A very interesting paper about pipeline optimization from Filmakademie Baden-Wuerttemberg. Using newer rendering techniques could help reduce environmental impact, but also reduce iteration time, which is a key factor in efficiency that can be used both for budget optimization and better artistic results. The work essentially consists in re-engineering the pipeline for better throughput, and as funny as it may sound removing useless things that usually come from legacy practices.
I’ve spent a lot of my time when I was doing #color consulting (which I still do every now and then) reverse engineering rendering and compositing pipelines to find where the problem came from, and in general we had in the node tree something that had been there forever, nobody knew who put it in the first place, combining layers rendered with weird options. As much as the “EXR movement” brought a lot of good things for flexibility, allowing to recombine multiple layers and benefitting from the floating point concept, a lot have forgotten why it was there in the first place : to reduce the risk of having to re-render, which back in the days was extremely expensive on SUN and Silicon Graphics workstations. We now have in a typical studio hundreds of (not so cheap) machines calculating hundreds of layers at rendering, then those layers tweaked in comp, sometimes for no good reason and the result processed again, and then going to color grading for a final rounding error.

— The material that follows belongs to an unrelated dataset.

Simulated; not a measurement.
{"material": "amorphous Al₉₂Si₈ oxide", "nominal_atomic_percent": {"Al": 36.22, "O": 60.63, "Si": 3.15}, "how_its_cells_were_made": "The learned potential PET-MAD-S 1.6 cooled 6 melts of about 100 atoms (starting temperature 3100 to 3600 K) at 69 to 78 K/ps, with its pressure corrected to DFT's, to 45% of their starting temperature, and then to 300 K in a few ps. VASP, in r²SCAN+rVV10 without spin, then relaxed each glass's atoms and volume at 0 K. Springs kept the hot anions from pairing. So fast a quench leaves more disorder than a real glass has, and the composition may really crystallise or unmix.", "cell": "Number 6 of 6. One cell's values scatter about the glass's.", "atoms_in_the_cell": {"Al": 36, "O": 62, "Si": 4}, "structure": {"method": "A learned potential's quench, last relaxed in r²SCAN+rVV10 by our DFT code.", "cubic_cell_side_angstrom": 10.327, "positions_angstrom": {"Al": [[9.15, 4.57, 0.86], [7.62, 5.37, 7.41], [2.06, 9.66, 9.24], [7.55, 9.18, 1.54], [4.41, 5.14, 3.35], [1.08, 7.56, 0.51], [5.39, 4.56, 6.23], [2.04, 6.61, 8.03], [6.99, 3.49, 3.97], [2.34, 10.16, 1.61], [7.31, 9.16, 6.77], [3.81, 1.97, 5.67], [3.61, 2.05, 0.42], [4.55, 8.11, 8.3], [4.88, 0.73, 8.35], [5.53, 3.78, 9.43], [0.11, 5.99, 6.19], [10.1, 8.87, 6.89], [4.91, 1.41, 2.84], [4.54, 7.43, 5.67], [6.6, 6.31, 2.13], [4.94, 8.56, 3.16], [2.45, 2.85, 3.28], [6.73, 1.63, 6.67], [7.42, 0.35, 3.88], [8.61, 2.64, 9.08], [2.92, 4.87, 0.68], [8.16, 10.21, 9.36], [1.13, 1.16, 6.83], [7.43, 7.04, 4.85], [2.13, 9.59, 4.75], [7.05, 2.09, 1.2], [4.01, 7.45, 0.94], [9.13, 3.15, 6.08], [1.24, 3.68, 9.27], [10.08, 9.49, 3.47]], "O": [[9.31, 1.17, 9.44], [1.1, 9.32, 0.58], [1.68, 5.28, 6.62], [3.54, 8.53, 4.62], [10.13, 5.22, 2.1], [1.46, 10.0, 3.17], [8.41, 8.03, 5.86], [0.77, 2.73, 2.84], [3.11, 4.33, 2.53], [2.24, 3.22, 0.3], [3.89, 3.58, 6.7], [8.77, 3.41, 4.31], [8.7, 9.36, 7.87], [4.27, 2.49, 4.09], [7.15, 3.14, 10.02], [10.31, 7.85, 2.5], [2.09, 7.88, 9.26], [8.21, 8.55, 0.01], [6.17, 4.7, 3.02], [0.49, 7.29, 7.26], [4.59, 4.68, 0.2], [2.08, 3.15, 5.08], [2.76, 0.59, 10.29], [10.03, 6.67, 10.18], [0.05, 6.16, 4.53], [6.31, 8.07, 1.86], [4.7, 6.57, 2.38], [3.58, 7.08, 7.19], [8.65, 3.02, 1.76], [2.05, 5.21, 9.16], [9.24, 0.96, 3.47], [0.41, 9.26, 5.24], [6.66, 0.39, 8.3], [1.61, 2.81, 7.69], [8.01, 2.68, 7.41], [4.57, 2.26, 9.16], [6.07, 4.58, 7.92], [6.37, 3.15, 5.57], [5.63, 10.22, 3.39], [3.79, 9.71, 8.39], [10.13, 1.81, 6.03], [5.89, 7.72, 4.45], [8.25, 9.25, 3.15], [7.78, 5.86, 0.72], [7.4, 0.41, 0.76], [5.75, 8.3, 6.97], [8.1, 6.46, 3.3], [3.72, 8.98, 1.83], [6.82, 1.95, 3.12], [4.93, 7.52, 9.83], [2.44, 6.56, 1.1], [7.95, 6.61, 8.51], [9.81, 3.87, 9.65], [4.41, 5.59, 5.08], [9.25, 4.8, 6.77], [5.01, 1.23, 6.67], [5.25, 2.06, 1.24], [7.36, 0.31, 5.65], [3.12, 1.42, 2.25], [6.89, 5.68, 5.84], [0.99, 10.04, 7.81], [2.53, 0.71, 5.77]], "Si": [[9.58, 2.5, 3.09], [2.3, 3.83, 6.5], [8.48, 6.98, 9.95], [9.79, 6.43, 3.08]]}}, "density": {"method": "The volume that VASP's r²SCAN+rVV10 gave after the learned potential's quench.", "known_error": "It was 4% from the measured density (root mean square) in 45 oxide glasses and dense films.", "g_per_cm3": 3.13}, "thermal_conductivity": {"method": "Calculated by the harmonic theory of Allen and Feldman, in r²SCAN+rVV10 without spin, by our plane-wave PAW DFT code. That relaxed the cell's atoms again at its volume, to 0.003 eV/Å, and found its force constants by perturbation theory, at 500 eV and Γ. They were interpolated to 4×4×4 wavevectors, with the long-ranged forces of the Born charges. A mode's diffusivity sums its couplings to the others by the heat flux, and we gave that sum's delta function a Gaussian's standard deviation of 1.5 meV, which is four spacings of the lower half of the modes. The modes have Bose–Einstein statistics, and the structure is frozen at every temperature. Anharmonicity, the long free paths of sound waves, any electrons' heat and a film's interfaces are left out.", "known_error": "It usually reads low, and it failed its check on films. For about 55 bulk oxide glasses at room temperature, it gave a median 0.8 of the measured value, and 0.65 to 1.1 for eight in ten. About a quarter of those were measured as diffusivities, which we multiplied by our own heat capacities. For 19 oxide and nitride films the median was 0.8 too, but that range was 0.5 to 1.6, and it predicted the changes between one laboratory's films no better than assuming none. In–Zn and In–Ga–Zn oxides read 0.45 to 0.75, and no oxide of Hf or Zr could be checked. Other temperatures are nearly unchecked, and the cold values can be much lower still, as Si₃N₄'s was at 100 K.", "cautions": ["Some of these results are doubtful; see the notes after them."], "at_300_k_w_per_m_k": 1.48, "along_x_y_and_z_at_300_k_w_per_m_k": [1.44, 1.49, 1.51], "by_temperature_w_per_m_k": {"100 K": 0.562, "150 K": 0.897, "200 K": 1.15, "250 K": 1.34, "300 K": 1.48, "400 K": 1.66, "500 K": 1.76, "600 K": 1.82}, "notes_on_the_results": {"cautions": ["In this cell, halving or doubling the Gaussian changes the value at 100 K by 10%."]}}, "dielectric_response": {"method": "Perturbation theory in r²SCAN+rVV10 by our DFT code, on a shifted 2×2×2 mesh, with the ions' part from the harmonic modes at Γ. One soft mode can dominate that part in a cell.", "known_error": "These weren't themselves checked against measurements. In 356 oxide cells both constants were a median 2% above those of a method in VASP, whose static constant erred by about 25% against measured oxides. That one was 1.6 to 1.8 times too high for five of nine films with much La or Zr, and only 0.4 to 0.6 of the four highest measured constants, those of Nb₂O₅, SrTa₂O₆, LaLuO₃ and a bismuth borate.", "electronic_dielectric_constant": 2.79, "static_dielectric_constant": 8.78, "mean_born_charges_e": {"Al": 2.78, "O": -1.82, "Si": 3.18}}, "run_times": ["r²SCAN+rVV10 relaxation, perturbation theory with a field and Allen–Feldman sums in our DFT code (102 atoms): 395 s on 16 vCPUs (AMD EPYC)."]}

And I’m not even talking about people using #PBR for non photorealistic #CG bending the parameters to get a result they could get with much lighter setups.
The main problem really is that it’s usually considered too expensive to put some brains to think about the problem than doin’ it the good ol’ way, that’s also why so many “real time” transitions didn’t go too well…That’s why the approach in the article is interesting, they have put the effort to see what’s possible in saving, and that’s pretty good.
Obviously it won’t work for all projects, it brings some risks when nobody want some, but at least we know it’s possible.
Cedric
PS : it feels good to see my work for the Green Screen Interreg project cited!